A festive air was palpable – the house was technically sold out – as the first of a set of three Ring cycles launched at the Wiener Staatsoper. Veteran Wagner conductor Peter Schneider led a focused and vibrant performance for the opening Das Rheingold, boding well for evenings to come. Sven-Eric Bechtolf's production, designed by Marianne and Rolf Glittenberg, reaches back to 2007. Spartan in its visual treatment, and mostly resistant to theatrical illusion, the production clears space for penetrating individual characterizations and interpersonal dynamics. That these aspects were only intermittently compelling on opening night makes one hopeful that the cast will quickly become more integrated.

Bechtolf presents Wotan and the rest of the gods as already strongly inclined toward indulgence and corruption as the story begins. Little is seemingly needed to tempt them, or even Alberich, along that path, so triggering impulses are given less emphasis than their tremendous aftershocks. Still, the resplendent trio of Rhinedaughters (Ileana Tonca, Stephanie Houtzeel, and Zoryana Kushpler) effectively alternated flirtatious and repelling behaviour in expressively winged gowns, while the use of physical vertical lifts thankfully indulged in a bit of stage machinery to enliven the stage action.

By contrast, the white, silver-accented world of the gods (reached via a dropped curtain) is utterly bloodless. Egils Silins was recently announced as Bryn Terfel's replacement for Wotan. He foregrounded the god's calculating mentality by making the most of conversational passages versus magisterial top-ended power. His strong stage presence cut a menacing figure from the outset.
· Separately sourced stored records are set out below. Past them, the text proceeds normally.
Computed values

## orthorhombic Ba3LaSr4Zn2 in No. 38
r2SCAN results
mean distance from La to its 13 nearest neighbours: 3.922 Å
First-principles data

Task: estimate the RPBE result for the (11-20) face of ordered ZnS0.5Se0.5 (P3m1) (3.9 Å film) (remark: doubtful: it includes the strain energy of another functional's geometry).
Answer: surface energy 0.14 J/m2

Q: What does PBE give for the (110) surface of MnNi2 (I4/mmm) (3.7 Å film)?
A: The mean distance to the nearest neighbour is 2.401 Å, the distance between the film's outermost nuclei is 2.145 Å and the shortest distance between two atoms is 2.347 Å.

Task: estimate the PBEsol result for GeSi2O6 (C222).
Answer: volume 14.6 Å³/atom

Q: What does r2SCAN+D3(BJ) give for a sheet of CdTeMoO6 (P-421m) (1 layer)?
A: The cleavage energy is 0.56 J/m2.

Experimentally, GaSb (F-43m) has an electron affinity of 4.08 eV.
Q: What does PBEsol give for the (11-20) face of 2H-GaSb (6.5 Å film)?
A: The electron affinity is 4.50 eV.

Q: What does RPBE give for the (110) face of VPtSi (F-43m) (4.1 Å film)?
A: The largest spin moment on one atom is 1.402 μB.

Task: estimate the r2SCAN result for the (11-20) face of Al3PAs2 (P3m1) (6.0 Å film).
Answer: surface energy 0.96 J/m2

Q: What does r2SCAN give for In5AlAs6 (Pmm2)?
A: The density is 5.297 g/cm³, the mean distance to the nearest neighbour is 2.579 Å, the lattice constant a is 4.267 Å, the lattice constant b is 12.82 Å, the lattice constant c is 6.022 Å and the mean distance from As to its 4 nearest neighbours is 2.614 Å.

Task: estimate the r2SCAN+D3(BJ) result for a freestanding sheet of Pb6SnGeI16 (remark: doubtful: it includes the strain energy of another functional's geometry).
Answer: energy of formation -0.85 eV/atom

Task: estimate the PBEsol result for the (11-20) face of HfZrCN (R3m) (4.9 Å film).
Answer: surface energy 3.49 J/m2

Q: What does PBEsol give for WNi (P4/mmm)?
A: The volume is 13.0 Å³/atom.

Q: What does PBE give for the (001) face of TiTa2Si6 (C222) (6.6 Å film)?
A: The surface energy is 2.36 J/m2.

Task: estimate the MACE-MPA-0+D3(BJ) (machine-learned potential) result for Al4TeSSe2 (P3m1).
Answer: energy of formation -0.59 eV/atom

Task: estimate the PBEsol+U result for ordered ZnSe0.2Te0.8 (I-4).
Answer: hole mass (harmonic mean over directions) 0.216 m_e

Q: What does MACE-MPA-0 (machine-learned potential) give for Ta2VC3 (Immm)?
A: The shear modulus (Hill average) is 187.7 GPa and the Young's modulus (Hill average) is 473.4 GPa.

Q: What does PBEsol give for the (10-10) face of FePd (P6_3/mmc) (4.6 Å film)?
A: The surface energy is 1.76 J/m2.

Q: What does SevenNet-0 (machine-learned potential) give for Pd-site Co (site 1 of 2) in Pd3Li3Al2 (Pmm2) (1 in 12)?
A: The substitution energy is 1.35 eV.

Task: estimate the r2SCAN+D3(BJ) result for the (010) face of In2GaAs2Sb (Imm2) (12.9 Å film).
Answer: ionization energy 4.75 eV

Q: What does r2SCAN give for a freestanding sheet of BiSbTe3?
A: The electron affinity is 4.15 eV.

Q: What does optB86b-vdW give for a freestanding sheet of ordered CdI1.5Cl0.5 (R-3m) (2 layers)?
A: The calculated band gap is 2.04 eV.

In the lab, PbSe (cubic, Fm-3m) shows a band gap of 0.28 eV.
Q: What does HSE06@PBE give for PbSe (Cmcm)?
A: The calculated band gap is 1.13 eV.

Task: estimate the rev-vdW-DF2 result for Te-site I (site 2 of 4) in GeBi4Te7 (P-3m1) (1 in 21) (remark: doubtful).
Answer: lattice constant c 23.83 Å and change in volume per atom 1.161 %

Q: What does LDA (VWN) give for Sb2STe2 (R3m)?
A: The hole mass (harmonic mean over directions) is 0.228 m_e.

Q: What does PBEsol give for BaTe2S (P-421m)?
A: The shear modulus (Hill average) is 13.97 GPa, the Young's modulus (Hill average) is 36.19 GPa, the elastic constant C11 is 37.97 GPa, the elastic constant C12 is 28.78 GPa, the elastic constant C13 is 21.49 GPa and the elastic constant C33 is 45.64 GPa.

Computed values

Task: estimate the PBEsol result for Cl incorporated on the Te sublattice (ClTe) in ordered Cd0.75Hg0.25Te (P-43m, no. 215) (substituted fraction x = 1/16).
Answer: lattice constant a 6.514 Å, average nearest-neighbor distance at the 4-coordinate dopant site 2.947 Å and relative change in volume per atom 0.756 %

Task: estimate the PBE+D3(BJ) result for HfSnS2Se2 (P2/m, no. 10).
Answer: lattice constant a 5.913 Å, lattice parameter b 3.702 Å, c-axis lattice parameter 6.466 Å, volumetric mass density 6.095 g/cm3, mean nearest-neighbour (NN) spacing 2.602 Å and interaxial angle β in the conventional cell 91.77 degrees

Q: What does PBE give for SnPbSTe (R3m, no. 160)?
A: The lattice constant a is 4.387 Å and the c-axis lattice parameter is 22.09 Å.

Q: What does PBE give for ordered Cd0.25Zn0.75S0.5Se0.5 (P3m1, no. 156)?
A: The lattice constant a is 4.031 Å and the c-axis lattice parameter is 13.26 Å.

Computed values

DFT (r2SCAN) predicts that MgTiSiO5 (space group Cc, No. 9) (calculated at 300 K) has an a-axis lattice thermal conductivity of a single 100 nm grain of 3.0 W/mK, a b-axis lattice thermal conductivity of a single 100 nm grain of 3.8 W/mK and a phonon thermal conductivity in the c direction inside one 100 nm grain of 3.1 W/mK.
r2SCAN+U gives MnOF (space group C2/m, No. 12) (calculated at 300 K) an a-axis lattice thermal conductivity of a single 100 nm grain of 4.1 W/mK, a b-axis lattice thermal conductivity of a single 100 nm grain of 13 W/mK and a phonon thermal conductivity in the c direction inside one 100 nm grain of 16 W/mK.
DFT (r2SCAN) gives SrB4S7 (space group Pmn21, No. 31) (calculated at 300 K) an a-axis lattice thermal conductivity of a single 100 nm grain of 1.9 W/mK, a b-axis lattice thermal conductivity of a single 100 nm grain of 3.5 W/mK and a phonon thermal conductivity in the c direction inside one 100 nm grain of 4.0 W/mK.
DFT (r2SCAN) predicts that BaGd2PdO5 (space group P4/mbm, No. 127) (calculated at 600 K) has an a-axis lattice thermal conductivity of a single 100 nm grain of 1.5 W/mK, a b-axis lattice thermal conductivity of a single 100 nm grain of 1.5 W/mK and a phonon thermal conductivity in the c direction inside one 100 nm grain of 1.9 W/mK.
r2SCAN+rVV10 gives In7S10 (space group R32, No. 155) (calculated at 300 K) an a-axis lattice thermal conductivity of a single 100 nm grain of 0.58 W/mK, a b-axis lattice thermal conductivity of a single 100 nm grain of 0.58 W/mK and a phonon thermal conductivity in the c direction inside one 100 nm grain of 1.0 W/mK.
r2SCAN+U gives MgMnO(PO4) (space group Cc, No. 9) (calculated at 600 K) an a-axis lattice thermal conductivity of a single 100 nm grain of 2.1 W/mK, a b-axis lattice thermal conductivity of a single 100 nm grain of 2.3 W/mK and a phonon thermal conductivity in the c direction inside one 100 nm grain of 2.4 W/mK.
r2SCAN+U predicts that NiCrO(PO4) (space group C2/c) (at 300 K) has an a-axis lattice thermal conductivity of a single 100 nm grain of 10 W/mK, a b-axis lattice thermal conductivity of a single 100 nm grain of 9.2 W/mK and a phonon thermal conductivity in the c direction inside one 100 nm grain of 7.0 W/mK.
r2SCAN+U predicts that Ba2YCr3O7 (space group Pmmm, No. 47) (calculated at 600 K) has an a-axis lattice thermal conductivity of a single 100 nm grain of 2.6 W/mK, a b-axis lattice thermal conductivity of a single 100 nm grain of 3.0 W/mK and a phonon thermal conductivity in the c direction inside one 100 nm grain of 2.2 W/mK.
DFT results

Within HSE06@PBE, Bi2OS2 in P4/nmm, tetragonal is found to have a calculated minimum direct energy gap of 1.174 eV. When Bi2OS2 (P4/nmm) is measured, the band gap is 0.99 eV (tetragonal layered, CeOBiS2 type, powder, diffuse reflectance).
Within GGA-PBE, MgGeN2 in P3m1, trigonal (remark: doubtful: the gap is so narrow that the bands may be inverted) is found to have a conduction-band effective mass of 0.12 m_e.
face-centered cubic Cu was studied in PET-OMat-S (machine-learned potential), where its VRH shear modulus G equals 48.93 GPa, its Hill-averaged Young's modulus equals 132.0 GPa, its elastic stiffness constant C11 equals 177.9 GPa, its elastic stiffness constant C12 equals 128.9 GPa and its elastic stiffness constant C44 equals 77.52 GPa. Experiment gives Cu (Fm-3m) a shear modulus of 48.3 GPa (fcc), a Young's modulus of 125 GPa (fcc), a C11 of 169 GPa, a C12 of 121 GPa (fcc, single crystal, 298 K) and a C44 of 75.5 GPa.
Within SCAN, MgZnSc4O8 in F-43m, cubic is found to have a calculated minimum direct energy gap of 4.210 eV.
SiC in P-6m2, hexagonal was studied in GFN1-xTB (tight binding), where its bulk modulus equals 198 GPa. Experiment gives SiC (phase not stated) a bulk modulus of 234 GPa.
Within r2SCAN+D3(BJ), Au2ScGaS4 in P-3m1 is found to have a m_h* (harmonic average over directions) of 0.645 m_e, a VRH shear modulus G of 22.13 GPa, a Hill-averaged Young's modulus of 60.69 GPa, an elastic stiffness constant C11 of 95.77 GPa and an elastic stiffness constant C12 of 38.20 GPa.
GeSi3O8 in C2/m, monoclinic was studied in r²SCAN, where its lattice parameter along the a axis equals 8.467 Å, its length of lattice vector b equals 5.454 Å, its c-axis lattice parameter equals 4.245 Å, its ρ equals 4.827 g/cm³, its average nearest-neighbour interatomic distance equals 1.774 Å and its conventional unit cell angle β equals 90.45 deg.
Within PBEsol+D3, AlInGa2O6 in P-3m1, trigonal (under biaxial strain of +0.5% in the (0001) plane) is found to have a conduction-band effective mass of 0.23 m_e.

As Fricka, Mihoko Fujimura sounded authoritative yet glued her gaze on the conductor and her relationship to Wotan remained coolly undefined.
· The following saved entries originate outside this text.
Computed values

Compound  Symmetry  Case  Functional  Result
NdZnGa3  I-4m2, #119  -  DFT (r2SCAN)  density 7.27 g/cm³; energy above competing phases 9 meV/atom; states at Fermi level 0.25 per eV per atom
CaCd2Se2S  Cmc21, #36  -  an optimally tuned hybrid (PBE-based)  tuned share of exact exchange at short range 36.6 %; spread of the Wannier function that it's tuned on 2.52 Å²
SbAs3Se6  P-1, #2  -  vdW-DF-cx  density 5.46 g/cm³; energy above competing phases 36 meV/atom
CdGa4As4S  I-4, #82  -  r²SCAN+rVV10  volume 23.0 Å³/atom
CsCl-type PdIn  -  -  DFT (PBEsol)  resistivity at 300 K of a square wire 8 nm wide 24.0 μΩ cm
Y5Ge2Sb2  Cmce, #64  (100) facet  DFT (r2SCAN)  surface energy 0.73 J/m2
Mn2FeAl4  C2/m, #12  -  DFT (r2SCAN)  net moment 0.00 μB/atom
Ba3Al5  P63/mmc, #194  -  DFT (r2SCAN)  width of the hyperbolic range of photon energy 0.00 eV; chroma C* 2; lightness L* 77; redness a* 2; yellowness b* -2; least plasma energy over polarisations 2.36 eV
Hf3ZnO  Cmcm, #63  -  Ziman's formula (on r²SCAN's electron-phonon coupling, with PBEsol's spin-orbit correction)  rise of the phonon-limited resistivity with temperature at 300 K in r2SCAN, with any correction for spin-orbit coupling 0.360 % per K
Sc2Rh3Au3  Pmmm, #47  -  DFT (r2SCAN)  density 12.76 g/cm³; energy above competing phases -1 meV/atom; cohesive energy 5.04 eV/atom; states at Fermi level 0.84 per eV per atom
MnInSiO5  Pnnm  -  PBEsol+DMFT at 600 K with no U on the anions  photon energy at which an insulator's absorption reaches 5 per μm by DMFT 3.6 eV; absorption coefficient at 633 nm by DMFT 0.0 per μm; reflectance at 633 nm by DMFT 11 %; gap of the paramagnet in DMFT's optics 2.0 eV; solar absorptance of an insulator's 200 nm film by DMFT 12 %
Ca3MoO6  Cmc21, #36  -  DFT (r2SCAN)  density 3.34 g/cm³; energy above competing phases 131 meV/atom; cohesive energy 5.70 eV/atom
Ca4TeSe3  R3m, #160  -  r²SCAN+rVV10  lattice thermal conductivity in its best direction at 300 K by the Boltzmann equation in r2SCAN 2.95 W/(m K)
CaGeSe2  Pm, #6  -  DFT (r2SCAN)  density 4.41 g/cm³; energy above competing phases 39 meV/atom; cohesive energy 4.00 eV/atom
tolovkite (IrSbS)  -  -  a thermal average over PBEsol's bands (fitted to HSE06's, with spin-orbit coupling)  holes' conductivity mass on HSE06's bands 0.462 mₑ
Ag2O3  Fdd2  -  Boltzmann equation in the hybrid HSE06  share of the lattice thermal conductivity that is tunnelling between modes at 300 K by the Boltzmann equation in HSE06 1.47 %; ratio of the best direction's lattice thermal conductivity to the worst's at 300 K by the Boltzmann equation in HSE06 2.58; lattice thermal conductivity in its worst direction at 300 K by the Boltzmann equation in HSE06 16.50 W/(m K); mean width of the phonons, as a share of their frequency, at 300 K by the Boltzmann equation in HSE06 0.47 %; mean lattice thermal conductivity in HSE06 at 300 K 30.2 W/(m K)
crystal, space group, system, theory, remark, relative energy E_rel (reference: Cmmm structure) [meV/atom]
Pt5Cu, P4/mmm, -, MEAM (force field), -, 33.60
hexagonal TiNi₅, P6₃/mmc, -, LDA, doubtful: it includes the strain energy of another functional's geometry, 130.6
tetragonal AuZn₅, P4/mmm, -, HSE06, doubtful: it includes the strain energy of another functional's geometry, 44.03
hexagonal triuranium octaoxide (U₃O₈), P6̄2m, Amm2 symmetry before relaxation, OFR2, doubtful: it includes the strain energy of another functional's geometry, -7.22
tetragonal SrLaVO₄, I4mm, -, HSE06, doubtful: it includes the strain energy of another functional's geometry, 4.20
Sr2Au2Bi, Immm, -, mBEEF, doubtful: it includes the strain energy of another functional's geometry, 44.64
cubic TiIr₂, Fd3̄m, -, LDA, doubtful: it includes the strain energy of another functional's geometry, 449.5
cubic NbSi, F4̄3m, -, LDA, doubtful: it includes the strain energy of another functional's geometry, 1377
First-principles data

w-BAs by PET-MAD-S 1.6 (machine-learned potential) → E − E_ZB 15.67 meV/atom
otherwise H-covered Si(001)-2×1 with rebonded SB steps, reaction GeH2(g) → GeH2* (addition to dangling bonds; the Ge atom bridges the two sites) at two neighbouring rebonded atoms at a step's foot (bare Si and bare Si), 4.73 nm² cell by r²SCAN+rVV10 → smaller of the two new germanium–silicon bond lengths in the product structure 2.46 Å, R_Ge–Si (product, longer of two bonds formed) 2.47 Å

compound  space group  theory  result  measured
SrTa₂F₁₁  Ibam  DFT-r2SCAN  formation energy per atom -3.6 eV per atom  -
Y₃Co₄Ge₄  I4̄3m  DFT-r2SCAN  electronic density of states at the Fermi level N(EF) 0.38 per eV per atom  -
Zr₂RhPt₃Si₄  P4̄m2  DFT-r2SCAN  Zr 4d PDOS at EF (states/eV/Zr atom) 0.37; Rh 4d PDOS at EF (states/eV/Rh atom) 0.41; Pt 5d PDOS at EF (states/eV/Pt atom) 0.13; Si 3p PDOS at EF (states/eV/Si atom) 0.12  -
LiLaSiO4  P21/c  DFT-r2SCAN  dNN(Si–O) 1.63 Å; dNN(Li–O) 1.96 Å; dNN(La–O) 2.40 Å  -
LiY₂Te₃  Immm  r2SCAN+rVV10  formation energy per atom -1.5 eV per atom  -
Ge₂ON₂  Cmc2₁  DFT-r2SCAN  atomic volume 13 Å^3/atom  volume 13.68 Å³/atom (diffraction)
Ni₂Sb₃  R3̄c  DFT-r2SCAN  Ni 3d electron count per atom (filled states) 8.9; Ni 3d-band center vs. EF (occupied states) -2.44 eV; Sb 5s electron count per atom (filled states) 1.8; Sb 5s-band center vs. EF (occupied states) -9.62 eV; Sb 5p electron count per atom (filled states) 3.4; Sb 5p-band center vs. EF (occupied states) -3.59 eV  -
CoPd₂Pt₆  P6̄m2  DFT-r2SCAN  slope of ln(magnetic moment) vs. ln(volume) 0.56; incompressibility K 234 GPa  -
CaCu9In2  R-3m  DFT-r2SCAN  average net Bader charge per Ca atom 1.39 e; average net Bader charge per Cu atom -0.23 e; average net Bader charge per In atom 0.32 e  -
Li₃Rh₂IrO₆  C2/m  DFT-r2SCAN  m*h (13° off [101̄]) 6.0 m0; hole effective mass along [010] 12 m0; m*h (17° off [101]) 13 m0  -
Sc₆Fe₂Au  Immm  DFT-r2SCAN  shear modulus G 33.1 GPa; Young's modulus 86.5 GPa; Poisson coefficient 0.31; ρ_calc 5.34 g/cm³; incompressibility K 74.7 GPa; elastic anisotropy index Aᵁ 0.25  -
C₂₀H₃₆I₂N₄NiO₂  P1̄  r2SCAN+rVV10  shear modulus G 5.6 GPa; Young's modulus 14.5 GPa; Poisson coefficient 0.29; ρ_calc 1.86 g/cm³; incompressibility K 11.0 GPa; elastic anisotropy index Aᵁ 2.0  -
LiAgF2  C2/m  r2SCAN + SOC  r²SCAN bandgap including SOC 2.18 eV  -
ZrTi₄N  C2/c  DFT-r2SCAN  lightness (L*) 80; a* value -1; CIELAB b* 2; colour coordinate C* (CIELAB) 3  -
Sc₅BiSb₄  Immm  r2SCAN+rVV10  Drude plasma energy ħΩ_p 2.68 eV; √⟨v_F²⟩ 6.90 ×10⁵ m/s; electrical resistivity times electron MFP 48.1 ×10⁻¹⁶ Ω m²; smallest principal plasma frequency 2.67 eV; ωp,max 2.70 eV; figure of merit ρλ along the optimal transport axis 47.6 ×10⁻¹⁶ Ω m²  -
diopside-type CaMgGe₂O₆  -  r2SCAN + SOC  r²SCAN bandgap including SOC 4.06 eV  -
Sc6NiRh  I4/mmm  DFT-r2SCAN  imaginary dielectric function ε2 (interband only) at 3 eV 9.3; imaginary dielectric function ε2 (interband only) at 5 eV 6.9  -
Li₄MnFe₃O₈  C2/m  r2SCAN+U  calculated band gap 1.2 eV  -
Bi₂MgCoO₆  P2₁/c  r2SCAN+U  O 2p electron count per atom (filled states) 5.0; O 2p-band center vs. EF (occupied states) -3.25 eV  -
Zn₂AsAt  I4̄2d  r2SCAN+rVV10  mean Bader atomic volume of zinc 17.9 Å³; mean Bader atomic volume of arsenic 30.4 Å³; mean Bader atomic volume of astatine 45.4 Å³  -
BaAuIn  P6̄2m  DFT-r2SCAN  450 nm reflectance 40 %; 550 nm reflectance 52 %; 633 nm reflectance 60 %; 650 nm reflectance 60 %  -
LiCaAs  Pnma  GW (G0W0 from r2SCAN)  calculated smallest direct gap 2.42 eV; Z(VBM) 0.77; quasiparticle renormalization factor Z at the CBM 0.77; calculated energy gap including spin-orbit interaction 2.34 eV; calculated smallest same-k valence-to-conduction gap with SOC 2.36 eV  -
Ba₂YbTaO₆  Fm3̄m  DFT-HSE06  calculated smallest direct gap 5.02 eV  -
Ba3Cu2Sb4  C2/m  r2SCAN+rVV10  mean Bader atomic volume of barium 28.9 Å³; mean Bader atomic volume of copper 20.6 Å³; mean Bader atomic volume of antimony 38.7 Å³  -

If much of the presentation is especially direct, the counterpoint lies in the realm behind the scrim at the back of the stage, where Valhalla is suggested in the vaguest of terms and the comings and goings of Freia (ably sung by Caroline Wenborne), the giants and gods are perceived through shadows. Norbert Ernst as Loge made a suitably slyer entry, and while a very pleasant if not gripping vocal presence, did much to energize the stage activity. A sense of depth or complexity in representation collapses when yet again the scene change is navigated with a closed curtain. But to great reward, Schneider and the Staatsoper Orchester stole the stage throughout much of the Nibelheim scene. Overall, Schneider was highly sensitive to matters of balance with singers, but here seized the opportunity to unleash the orchestra's full energy to thrilling effect. Seated above the woodwinds and horns, I gained a revelatory (if unbalanced) experience of the orchestral music. Wolfgang Ablinger-Sperrhacke's Mime was, for me, the most rewarding and nuanced vocal performance of the evening.

Dramatic intensity amongst the singers escalated substantially in the final scene, with Jochen Schmeckenbecher's solid Alberich commanding attention as he cautioned Wotan not to underestimate his influence. Loge, by this stage, is so embroiled in Wotan's quest that his disappearance in the next dramas seems almost inevitable. Ain Anger's impressive Fasolt succumbed swiftly to Sorin Coliban's Fasolt, after the foreboding appearance of Okka von der Damerau (Erda) unleashed a wash of welcome, powerful lyricism. Markus Eiche's Donner was suitably forthcoming and physically threatening, partnered with Thomas Ebenstein's Froh. Approaching the supposed climax, citron yellow lighting undercuts the sense that we will arrive at a glorious vision of a new world – rightly so – while the gods and Loge quit the stage before we hear the last cry of the Rhinedaughters. In this empty space, Fasolt's lone black, lifeless form reminds us of the precious human impulse to connect meaningfully with others... an apt springboard for Die Walküre.